» HOW TO COMPLETE THIS TASK:
According to the text on background modeling with DMD, what three qualities characterize leading background modeling algorithms?

» READING TEXT:
Comparison of the traditional approach with ours: The traditional approach uses eigenvalues of the matrix \(S_{\text {\tiny DMD}}\) for the background that are only approximately 1. Therefore, fore- and background components can be mixed up as the extracted background at a certain time shows. In contrast, our approach uses a projection that enforces the existence of an eigenvalues \(\lambda _\mathbb {1} = 1\), which leads to a more suitable decomposition. To further improve the background model, the extended method should be consulted, where multiple eigenvalues are used

4.1 Motivation

Leading background modeling algorithms are characterized by accuracy, robustness, and efficiency. While DMD is capable of producing accurate background models in general, the traditional DMD background modeling algorithm is neither robust nor efficient. This fact can be seen in Fig. 1, where the traditional approach fails to produce an accurate background model. We additionally highlight the computational costs of each step of DMD. Since both an SVD and an eigenvalue decomposition is needed, DMD has a computational complexity of \(\mathcal {O}(nm^2)\) in general as \(n \gg m\).

» RECORD SET:
Estimates, from a fitted model

Columns: ML-estimated volume modulus [gigapascals]; ML-estimated hardness [GPa]; ML-estimated volume per atom [Å³]
In0.539Nb0.6Ga2.4Te4 29.5 1.6 29.9
CaFeSbF 65 3.1 18.57
As12Hf 52 3.8 21.5
Zn0.95Be0.05Te 52 1.4 27.7
Zr0.5Mn0.5 112 5.0 17.19
Rb1.96Na0.04Cr2O7 20.1 1.6 17.70
Mn0.3867Ga0.2666Fe0.58Ge0.0667 114 5.6 12.73
Re0.08Mo0.92B2 299 19 8.75
ErSb2 62 2.5 26.5
La0.97Y0.03N0.94 120 9 18.42
Gd4Os 53 1.7 28.3
MnSiSb2 48.9 3.2 25.4
MoO 228 11 11.21
NHf2 192 11 15.35
ZnMnGe2O6 116 6.5 11.66
Ti4.952Si2.88Ga0.126Al0.042 137 13 15.54
Al0.8Co6.32W0.8272O0.0528 [Pm-3m] 205 4.5 11.57
Rb2HBr2Cl 14.5 0.29 31.1
Ba5NiBr3F9 47.5 1.8 20.1
RbMg13 [Fm-3c, cubic] 30.4 1.5 26.1
Cr2F 118 5.9 11.95
Sn(W3O4)2 166 11 12.77
CsS2O7 12.8 1.5 17.64
GaVO4 [P3121, trigonal] 40.0 6.2 13.74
Estimates, from a fitted model

# ML-estimated dielectric constant
PF<sub>3</sub> | 5.1
Sr<sub>1.5</sub>Ca<sub>1.5</sub>CuIrO<sub>6</sub> | 13.4
V<sub>2</sub>Fe<sub>4</sub>O<sub>11</sub> | 16.1
Ta<sub>3</sub>O<sub>6</sub>N | 38.3
Tm<sub>0.4</sub>Au<sub>0.6</sub>VO<sub>4</sub> (space group No. 141) | 10.5
Fe₃InSm₄O₁₂ | 27.1
Li<sub>0.1</sub>Ni<sub>0.9</sub>O | 12.0
Nb<sub>0.69</sub>Ta<sub>0.31</sub>BO<sub>4</sub> | 16.2
NaAgMo<sub>0.6</sub>Te<sub>0.4</sub>O<sub>4</sub> | 9.9
NdB<sub>3</sub>Pd<sub>4</sub>O<sub>10</sub> | 9.1
Tl3SbTe3 | 40.1
IrY<sub>2</sub>O<sub>5</sub> | 15.1
Nd<sub>2</sub>Si<sub>2.5</sub>Al<sub>0.5</sub>O<sub>2.28</sub>N<sub>4.72</sub> | 12.7
La<sub>2</sub>Cu<sub>0.03</sub>Mg<sub>0.97</sub>SnO<sub>6</sub> | 20.5
WCuCa<sub>2</sub>O<sub>6</sub> | 20.2
HoSeBrO3 | 8.4
PbTi<sub>0.14</sub>Hf<sub>0.86</sub>O<sub>3</sub> | 111
Cr2RuO8 | 9.3
Na5Ga2Te6 | 11.0
ErAl4Ag3Se3S6 | 9.7
Ta<sub>2</sub>ZnCa<sub>3</sub>O<sub>9</sub> | 29.4
KYbW<sub>2</sub>S<sub>8</sub> | 10.5
Bi<sub>2</sub>BaO<sub>4</sub> | 22.9
Ca<sub>3</sub>P<sub>0.68</sub>As<sub>1.32</sub> | 18.3
MoTaCsO<sub>6</sub> (space group No. 227) | 32.4
BiSn<sub>2</sub>NaO<sub>6</sub> | 27.5
CuPtO<sub>2</sub> | 10.3
Mn<sub>5</sub>SrSe<sub>6</sub>O<sub>24</sub> | 8.8
WMoCoO<sub>6</sub> | 19.0
CuBaC<sub>2</sub>O<sub>6</sub> | 7.3
SnCl<sub>4</sub> | 4.53
ScCa<sub>4</sub>B<sub>3</sub>O<sub>10</sub> | 10.7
Machine-learning estimates for real and hypothetical materials (not first-principles results).

compound & space group & theory & result \\
\hline
In$_{3}$Ni$_{2}$Ti$_{3}$ & P$\bar{6}$2m, no. 189 & ML-r²SCAN & bulk modulus 124 GPa \\
SnIn$_{2}$O$_{5}$ & Pnma, no. 62 & ML-r²SCAN & formation energy -1.76 eV/atom \\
compound  theory  remark  conduction band offset (In0.4375Ga0.5625P relative to GaSb) [eV]
GaSb/In0.4375Ga0.5625P heterostructure, pseudomorphic on GaSb(001)  ML-HSE06+SOC  this method failed a lab check  -0.42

Surrogate-model predictions (not first-principles results).

La₂MnPt₄Si₃ (space group P-4m2, tetragonal) by ML-r2SCAN → D(EF) with spin-orbit interaction 0.457 per eV per atom
Y₃TiZn₃Ge₂ (space group P-62m, hexagonal) by ML-r2SCAN → longitudinal acoustic velocity 5.08 km s⁻¹
Nd₂HfSiO₆ (space group P2₁/c, monoclinic) by ML-r2SCAN → D_calc 7.80 g/cm3
Al5As3Te3 (space group Pmm2) by ML-r2SCAN+rVV10 and r2SCAN → (k_t²)_max 0.24 %
CaNiZn11 (space group C2/m) by ML-r2SCAN → reflectance at a wavelength of 650 nm 66.5 %
LiBa4Mo2N7 (space group P2/c) by ML-r2SCAN shifted to the HSE06 gap → n at 589 nm 2.55
Ag₆Hg₄Bi₃Te₁₁ (space group R-3, rhombohedral) by ML-r2SCAN+rVV10 → product of resistivity and electron mean free path along the most favourable axis 45.3 ×10⁻¹⁶ Ω m²
ScIrSi (space group P3₁21, trigonal) by ML-r2SCAN → elastic constant C11 280 GPa
t-LaNbO₄, cerium dopant on a lanthanum site (Ce_La) by ML-HSE06 (remark: further charges may be stable) → (+/0) CTL below the CBM 2.98 eV
ScRhBa (space group F-43m, cubic) by ML-r2SCAN → volume-normalized absorption cross section of a small nanosphere in water (400–700 nm) 15.8 μm²/μm³
MgCeYb₂O₆ (space group R-3, rhombohedral) by ML-r2SCAN+U shifted to the HSE06 gap → E_onset (direct absorption, α = 10/μm) 4.45 eV
Pt₄Sn₅Zn (space group P4/mmm, tetragonal) by ML-r2SCAN → ωp,max 6.05 eV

ML estimates (not simulated directly):

Crystal; Symmetry; Functional; Hydrostatic bulk modulus [GPa]
MnPd6Sb; P4/mmm, #123; ML-r2SCAN; 163
YCa3; Pm-3m; ML-r2SCAN; 21
La3SbSe2; C2/c, #15; ML-r2SCAN; 66
Ta3V3Rh2; Pmm2, #25; ML-r2SCAN; 236
Ca6La4Cu4P7F; P-1, #2; ML-r2SCAN; 67
La2Y3In2Ga3Ag10; C2, #5; ML-r2SCAN; 79
Y4VAsSe2; P2/m, #10; ML-r2SCAN+rVV10; 75
Li4TiSbMo2O10; C2, #5; ML-r2SCAN+U; 116
CaGdNiO4; I4mm, #107; ML-r2SCAN+U; 160
Ce5Si3; I4/mcm, #140; ML-r2SCAN; 53
Ir4N3Ge; Pmmm, #47; ML-r2SCAN; 278
C12H2PdI2F4; P-1; ML-r2SCAN+rVV10; 15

Br₃Cs₂K (space group P-3m1, trigonal)
functional: ML-r²SCAN+rVV10 shifted to the HSE06 gap
predicted onset above band gap: 0.043 eV

H₃RbYb (space group Pnma, orthorhombic)
functional: ML-r²SCAN shifted to the HSE06 gap + spin-orbit coupling
predicted onset above band gap: 0.055 eV

CuSe2Cl (space group P21/c)
functional: ML-r²SCAN+rVV10 shifted to the HSE06 gap
predicted onset above band gap: 0.145 eV

CdCl₆CsTl₂ (space group P-1, triclinic)
functional: ML-r²SCAN+U+rVV10 shifted to the HSE06 gap
predicted onset above band gap: 0.103 eV

C₈H₁₄MgI₄O₈ (space group P2₁/c, monoclinic)
functional: ML-r²SCAN+rVV10 shifted to the HSE06 gap
predicted onset above band gap: 0.064 eV

F₉Hg₃Rh (space group Cc, monoclinic)
functional: ML-r²SCAN shifted to the HSE06 gap
predicted onset above band gap: 0.330 eV

CdO₆Sr₂U (space group Fm-3m, cubic)
functional: ML-r²SCAN shifted to the HSE06 gap
predicted onset above band gap: 0.685 eV

BaCuLaTe₃ (space group Cmcm, orthorhombic)
functional: ML-r²SCAN+rVV10 shifted to the HSE06 gap
predicted onset above band gap: 0.677 eV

» WRITTEN ANSWER:
Accuracy, robustness, and efficiency.